**Exercise directions**
Send back every line of the data exactly.

━━━━━ Source information ━━━━━

Calculated properties

Compound	Symmetry	Case	Functional	Remark	Result	experiment
tetragonal SrSnP	P4/nmm, no. 129	-	r²SCAN+rVV10	-	permittivity at 633 nm (ε1) 7.2; permittivity at 633 nm (ε2) 9.6	-
CsKCaF4	I4mm	-	DFT (r2SCAN)	-	mean electron effective mass 0.55 m_e	-
tetragonal Ba₄Np₃S₁₀	I4/mmm, no. 139	-	r²SCAN+rVV10	-	formation energy -2.12 eV/atom	-
monoclinic Rh₂AuZn₈	C2/m, no. 12	-	DFT (r2SCAN)	-	width of hyperbolic range 0.00 eV; mean interband ε2 from 800 to 2500 nm 40	-
tetragonal LaPt₃As	P4/nmm, no. 129	-	DFT (r2SCAN)	metallic, and in good metals electrons carry most of the heat	bulk over shear modulus 2.52; longitudinal sound speed 4.13 km/s; transverse sound speed 2.10 km/s; mean sound speed 2.36 km/s; Debye temperature 261 K; minimum lattice thermal conductivity 0.64 W/(m K)	-
tetragonal Cs₄AuICl₂	I4/mmm, no. 139	-	r²SCAN+rVV10 shifted to the HSE06 gap	-	refractive index at 589 nm (across c) 1.82; refractive index at 589 nm (along c) 1.81	-
orthorhombic BaSi₂	-	-	DFT (r2SCAN)	-	gap slope with pressure -64.0 meV/GPa; theoretical gap slope with log volume 2.16 eV; theoretical least direct gap slope with log volume 1.87 eV; hydrostatic bulk modulus 33.7 GPa	bulk modulus = 27.9 GPa
monoclinic TaPt₂Se₃	P2₁/m, no. 11	-	r²SCAN+rVV10	-	colour CIELAB (L*) 69; colour CIELAB (a*) -1; colour CIELAB (b*) -4; colour CIELAB (C*) 4	-
monoclinic Rb₂AuF₆	C2/m, no. 12	-	DFT (r2SCAN)	-	mean Bader basin volume (Rb) 24.1 Å³; mean Bader basin volume (Au) 13.2 Å³; mean Bader basin volume (F) 14.8 Å³	-
tetragonal NbV₄W₅	P4/mmm, no. 123	-	DFT (r2SCAN)	-	permittivity at 633 nm (ε1) -1.2; permittivity at 633 nm (ε2) 25	-
monoclinic NaZnInCl₄	P2₁/m, no. 11	-	r²SCAN+rVV10	-	band centre from the valence band top (filled shells, Cl 3p) -2.42 eV	-
Ti4VH10	I4/m	-	DFT (r2SCAN)	-	nearest neighbours (V–H) 1.87 Å; nearest neighbours (Ti–H) 1.90 Å	-
rhombohedral K₃Np₃SnS₈	R-3m, no. 166	-	r²SCAN+rVV10	-	spin polarisation of current 18 %	-
hexagonal CoRu₃	P6₃/mmc, no. 194	-	DFT (r2SCAN)	-	net magnetic moment 0.00 μB/atom	-
cubic TiTaMoRu	F-43m, no. 216	-	DFT (r2SCAN)	-	volume 15.6 Å³/atom	-
orthorhombic KH₃Se₂O₆	Pbcn, no. 60	-	r²SCAN+rVV10	-	formation energy -1.13 eV/atom	formation enthalpy = -1.1479 eV/atom (polycrystal, 298.15 K, solution calorimetry)
orthorhombic Ca₅In₂N₄	Cmce, no. 64	-	DFT (r2SCAN)	-	bulk modulus 72 GPa	-
KLi2AsS4	I-42m	-	r²SCAN shifted to the HSE06 gap	-	refractive index at long wavelengths 2.07; electronic permittivity 4.29; refractive index at 589 nm 2.15; birefringence at long wavelengths 0.032; birefringence at 589 nm 0.037; Abbe number 18	-
VSF3	P21/c	-	r²SCAN+U	-	bulk over shear modulus 2.53; longitudinal sound speed 4.61 km/s; transverse sound speed 2.34 km/s; mean sound speed 2.63 km/s; Debye temperature 319 K; minimum lattice thermal conductivity 0.86 W/(m K)	-
AlB2-type TiB₂	-	-	DFT (r2SCAN)	-	interband ε2 (3 eV) 14; interband ε2 (5 eV) 8.9	-
Au3SbS3	R3c	-	DFT (r2SCAN)	-	energy above hull 3 meV/atom; cohesive energy 3.27 eV/atom; density 8.38 g/cm³; formation energy with spin-orbit coupling -0.158 eV/atom	-
cubic ZrTiMnIr	F-43m, no. 216	-	DFT (r2SCAN)	-	states at the Fermi level per eV per atom of its element (Zr 4d) 0.17; states at the Fermi level per eV per atom of its element (Ti 3d) 0.21; states at the Fermi level per eV per atom of its element (Mn 3d) 0.24; states at the Fermi level per eV per atom of its element (Ir 5d) 0.068	-
tetragonal YNi₂Si₂	P4/nmm, no. 129	-	DFT (r2SCAN)	-	field gradient Vzz (Y) 2.92 ×10²¹ V/m²; field gradient's asymmetry (Y) 0.00	-
monoclinic Gd(SH)S	P2₁/m, no. 11	-	DFT (r2SCAN)	-	quadrupole coupling size (H) 0.152 MHz; highest NQR line (H) 0.115 MHz	-
FrEuBi	P4/nmm	151Eu Mössbauer spectrum	r²SCAN+rVV10	-	isomer shift against EuF3 (Eu) -9.9 mm/s; quadrupole coupling (Eu) 8.21 mm/s; field gradient Vzz (Eu) 6.53 ×10²¹ V/m²; field gradient's asymmetry (Eu) 0.08	-
monoclinic CsBa₂YI₈	P2/m, no. 10	-	r²SCAN+rVV10	-	nearest neighbours (Y–I) 3.01 Å; nearest neighbours (Ba–I) 3.37 Å; nearest neighbours (Cs–I) 3.63 Å	-
monoclinic ordered CoTe₀.₅Se₁.₅	C2/m, no. 12	-	r²SCAN+rVV10	-	permittivity at 633 nm (ε1) 2.3; permittivity at 633 nm (ε2) 17	-
orthorhombic Pb(OH)Cl	Pnma, no. 62	-	DFT (r2SCAN)	-	bulk over shear modulus 2.95; longitudinal sound speed 2.81 km/s; transverse sound speed 1.36 km/s; mean sound speed 1.53 km/s; Debye temperature 175 K; minimum lattice thermal conductivity 0.45 W/(m K)	-
tetragonal Mg₅NiAg₄	P4/mmm, no. 123	-	DFT (r2SCAN)	-	states at the Fermi level 0.35 per eV per atom	-
orthorhombic BaSrAs₃	Cmmm, no. 65	-	r²SCAN+rVV10	-	electrons per atom (filled shells, Ba 5p) 6.0; band centre from the Fermi level (filled shells, Ba 5p) -14.00 eV; electrons per atom (filled shells, As 4s) 1.8; band centre from the Fermi level (filled shells, As 4s) -10.87 eV; electrons per atom (filled shells, As 4p) 4.0; band centre from the Fermi level (filled shells, As 4p) -3.00 eV	-
triclinic C₁₇H₁₆ClN₃O₂	P-1, no. 2	-	r²SCAN+rVV10 shifted to the HSE06 gap	-	refractive index at 589 nm (at 10° from a) 1.54; refractive index at 589 nm (at 46° from b) 2.01; refractive index at 589 nm (at 33° from c) 2.66	-
monoclinic Ti₄AsSe₅	C2/m, no. 12	-	DFT (r2SCAN)	-	electrons per atom (filled shells, Ti 3d) 2.8; band centre from the Fermi level (filled shells, Ti 3d) -2.94 eV; electrons per atom (filled shells, As 4s) 1.6; band centre from the Fermi level (filled shells, As 4s) -12.11 eV; electrons per atom (filled shells, As 4p) 3.9; band centre from the Fermi level (filled shells, As 4p) -4.16 eV	-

━━━━━

**Response area**
Calculated properties

Compound	Symmetry	Case	Functional	Remark	Result	experiment
tetragonal SrSnP	P4/nmm, no. 129	-	r²SCAN+rVV10	-	permittivity at 633 nm (ε1) 7.2; permittivity at 633 nm (ε2) 9.6	-
CsKCaF4	I4mm	-	DFT (r2SCAN)	-	mean electron effective mass 0.55 m_e	-
tetragonal Ba₄Np₃S₁₀	I4/mmm, no. 139	-	r²SCAN+rVV10	-	formation energy -2.12 eV/atom	-
monoclinic Rh₂AuZn₈	C2/m, no. 12	-	DFT (r2SCAN)	-	width of hyperbolic range 0.00 eV; mean interband ε2 from 800 to 2500 nm 40	-
tetragonal LaPt₃As	P4/nmm, no. 129	-	DFT (r2SCAN)	metallic, and in good metals electrons carry most of the heat	bulk over shear modulus 2.52; longitudinal sound speed 4.13 km/s; transverse sound speed 2.10 km/s; mean sound speed 2.36 km/s; Debye temperature 261 K; minimum lattice thermal conductivity 0.64 W/(m K)	-
tetragonal Cs₄AuICl₂	I4/mmm, no. 139	-	r²SCAN+rVV10 shifted to the HSE06 gap	-	refractive index at 589 nm (across c) 1.82; refractive index at 589 nm (along c) 1.81	-
orthorhombic BaSi₂	-	-	DFT (r2SCAN)	-	gap slope with pressure -64.0 meV/GPa; theoretical gap slope with log volume 2.16 eV; theoretical least direct gap slope with log volume 1.87 eV; hydrostatic bulk modulus 33.7 GPa	bulk modulus = 27.9 GPa
monoclinic TaPt₂Se₃	P2₁/m, no. 11	-	r²SCAN+rVV10	-	colour CIELAB (L*) 69; colour CIELAB (a*) -1; colour CIELAB (b*) -4; colour CIELAB (C*) 4	-
monoclinic Rb₂AuF₆	C2/m, no. 12	-	DFT (r2SCAN)	-	mean Bader basin volume (Rb) 24.1 Å³; mean Bader basin volume (Au) 13.2 Å³; mean Bader basin volume (F) 14.8 Å³	-
tetragonal NbV₄W₅	P4/mmm, no. 123	-	DFT (r2SCAN)	-	permittivity at 633 nm (ε1) -1.2; permittivity at 633 nm (ε2) 25	-
monoclinic NaZnInCl₄	P2₁/m, no. 11	-	r²SCAN+rVV10	-	band centre from the valence band top (filled shells, Cl 3p) -2.42 eV	-
Ti4VH10	I4/m	-	DFT (r2SCAN)	-	nearest neighbours (V–H) 1.87 Å; nearest neighbours (Ti–H) 1.90 Å	-
rhombohedral K₃Np₃SnS₈	R-3m, no. 166	-	r²SCAN+rVV10	-	spin polarisation of current 18 %	-
hexagonal CoRu₃	P6₃/mmc, no. 194	-	DFT (r2SCAN)	-	net magnetic moment 0.00 μB/atom	-
cubic TiTaMoRu	F-43m, no. 216	-	DFT (r2SCAN)	-	volume 15.6 Å³/atom	-
orthorhombic KH₃Se₂O₆	Pbcn, no. 60	-	r²SCAN+rVV10	-	formation energy -1.13 eV/atom	formation enthalpy = -1.1479 eV/atom (polycrystal, 298.15 K, solution calorimetry)
orthorhombic Ca₅In₂N₄	Cmce, no. 64	-	DFT (r2SCAN)	-	bulk modulus 72 GPa	-
KLi2AsS4	I-42m	-	r²SCAN shifted to the HSE06 gap	-	refractive index at long wavelengths 2.07; electronic permittivity 4.29; refractive index at 589 nm 2.15; birefringence at long wavelengths 0.032; birefringence at 589 nm 0.037; Abbe number 18	-
VSF3	P21/c	-	r²SCAN+U	-	bulk over shear modulus 2.53; longitudinal sound speed 4.61 km/s; transverse sound speed 2.34 km/s; mean sound speed 2.63 km/s; Debye temperature 319 K; minimum lattice thermal conductivity 0.86 W/(m K)	-
AlB2-type TiB₂	-	-	DFT (r2SCAN)	-	interband ε2 (3 eV) 14; interband ε2 (5 eV) 8.9	-
Au3SbS3	R3c	-	DFT (r2SCAN)	-	energy above hull 3 meV/atom; cohesive energy 3.27 eV/atom; density 8.38 g/cm³; formation energy with spin-orbit coupling -0.158 eV/atom	-
cubic ZrTiMnIr	F-43m, no. 216	-	DFT (r2SCAN)	-	states at the Fermi level per eV per atom of its element (Zr 4d) 0.17; states at the Fermi level per eV per atom of its element (Ti 3d) 0.21; states at the Fermi level per eV per atom of its element (Mn 3d) 0.24; states at the Fermi level per eV per atom of its element (Ir 5d) 0.068	-
tetragonal YNi₂Si₂	P4/nmm, no. 129	-	DFT (r2SCAN)	-	field gradient Vzz (Y) 2.92 ×10²¹ V/m²; field gradient's asymmetry (Y) 0.00	-
monoclinic Gd(SH)S	P2₁/m, no. 11	-	DFT (r2SCAN)	-	quadrupole coupling size (H) 0.152 MHz; highest NQR line (H) 0.115 MHz	-
FrEuBi	P4/nmm	151Eu Mössbauer spectrum	r²SCAN+rVV10	-	isomer shift against EuF3 (Eu) -9.9 mm/s; quadrupole coupling (Eu) 8.21 mm/s; field gradient Vzz (Eu) 6.53 ×10²¹ V/m²; field gradient's asymmetry (Eu) 0.08	-
monoclinic CsBa₂YI₈	P2/m, no. 10	-	r²SCAN+rVV10	-	nearest neighbours (Y–I) 3.01 Å; nearest neighbours (Ba–I) 3.37 Å; nearest neighbours (Cs–I) 3.63 Å	-
monoclinic ordered CoTe₀.₅Se₁.₅	C2/m, no. 12	-	r²SCAN+rVV10	-	permittivity at 633 nm (ε1) 2.3; permittivity at 633 nm (ε2) 17	-
orthorhombic Pb(OH)Cl	Pnma, no. 62	-	DFT (r2SCAN)	-	bulk over shear modulus 2.95; longitudinal sound speed 2.81 km/s; transverse sound speed 1.36 km/s; mean sound speed 1.53 km/s; Debye temperature 175 K; minimum lattice thermal conductivity 0.45 W/(m K)	-
tetragonal Mg₅NiAg₄	P4/mmm, no. 123	-	DFT (r2SCAN)	-	states at the Fermi level 0.35 per eV per atom	-
orthorhombic BaSrAs₃	Cmmm, no. 65	-	r²SCAN+rVV10	-	electrons per atom (filled shells, Ba 5p) 6.0; band centre from the Fermi level (filled shells, Ba 5p) -14.00 eV; electrons per atom (filled shells, As 4s) 1.8; band centre from the Fermi level (filled shells, As 4s) -10.87 eV; electrons per atom (filled shells, As 4p) 4.0; band centre from the Fermi level (filled shells, As 4p) -3.00 eV	-
triclinic C₁₇H₁₆ClN₃O₂	P-1, no. 2	-	r²SCAN+rVV10 shifted to the HSE06 gap	-	refractive index at 589 nm (at 10° from a) 1.54; refractive index at 589 nm (at 46° from b) 2.01; refractive index at 589 nm (at 33° from c) 2.66	-
monoclinic Ti₄AsSe₅	C2/m, no. 12	-	DFT (r2SCAN)	-	electrons per atom (filled shells, Ti 3d) 2.8; band centre from the Fermi level (filled shells, Ti 3d) -2.94 eV; electrons per atom (filled shells, As 4s) 1.6; band centre from the Fermi level (filled shells, As 4s) -12.11 eV; electrons per atom (filled shells, As 4p) 3.9; band centre from the Fermi level (filled shells, As 4p) -4.16 eV	-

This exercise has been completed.